Design For Reliability | Thanh PLM

Home
Hot News
Design For Reliability

Circuit aging is emerging as a mandatory design concern across a swath of end markets, particularly in markets where advanced-node chips are expected to last for more than a few years. Some chipmakers view this as a competitive opportunity, but others are unsure we fully understand how those devices will age.

Aging is the latest in a long list of issues being pushed further left in the design flow. In the past, the fab hid many of these problems from design teams. But as margin shrinks at each new node, the onus has shifted to the design side to solve the problems earlier in the flow, as evidenced by the widespread adoption of back-end implementation software and sign-off tools. Power and thermal issues have become so constraining that they have been pushed even further forward in the development flow, starting at the architecture level.

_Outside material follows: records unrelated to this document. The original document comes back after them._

Relaxed surfaces of TiCuSn (P63mc)

Miller indices refer to the conventional cell with roughly a = 4.4 Å, c = 6.0 Å. A slab's termination, or an adsorbate's site, needn't be the most stable one. Unless it was free, the lattice is the bulk crystal's, which may come from another functional.

A (10-12) slab with H added as an adsorbate (16 Cu, 1 H, 16 Sn and 16 Ti atoms), relaxed in RPBE with the first 24 atoms held:
49
Lattice="8.9173 0 0 0 9.8613 0 0 0 22.9164" pbc="T T F"
Sn 2.229 1.841 5.978
Sn 6.688 1.841 5.978
Cu 0 7.077 6.435
Cu 4.459 7.077 6.435
Ti 0 3.814 6.647
Ti 4.459 3.814 6.647
Sn 2.229 5.713 6.638
Sn 6.688 5.713 6.638
Ti 2.229 8.807 6.669
Ti 6.688 8.807 6.669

Reliability is the latest concern to the surface, and while it may not be as prominent yet, it is no less important. Left unchecked, devices may not survive their intended lifetime; a problem is made worse because many of these devices are expected to last longer today than in the past. Reputations are at stake across the supply chain. On top of that, in-field replacements are expensive. And margining, the traditional approach to improving reliability makes those products uncompetitive at advanced nodes.

“Designers have long considered aging in high-reliability design areas,” says Stephen Crosher, director for SLM strategic programs at Synopsys. “Maybe they were designed for particular applications, such as automotive, or extreme stress environments. But it wasn’t necessarily a mainstream consideration for designers. Now it is transitioning into normal practice, and your standard designer will need to become aware of it.”

Several factors are changing. “In more advanced nodes and with increasing speed requirements, it has become much more of a critical design consideration,” says Ashraf Takla, President, and CEO of Mixel. “The aging impact needs to be evaluated and accounted for in timing budget early in the design stage, and verification needs to be done to ensure the final budget meets aging budgets.”

The importance of addressing aging has spread beyond just safety-critical and mission-critical applications. “Several of our IP providers, especially on the lower process technology nodes, are asking about aging models and the aging capability of EDA simulation,” says Greg Curtis, product manager for Analog FastSPICE at Siemens EDA. “It is not just automotive anymore. We see it in mobile communications; we see it in the Internet of Things. It is becoming a good practice that companies start looking at the aging of their IP.”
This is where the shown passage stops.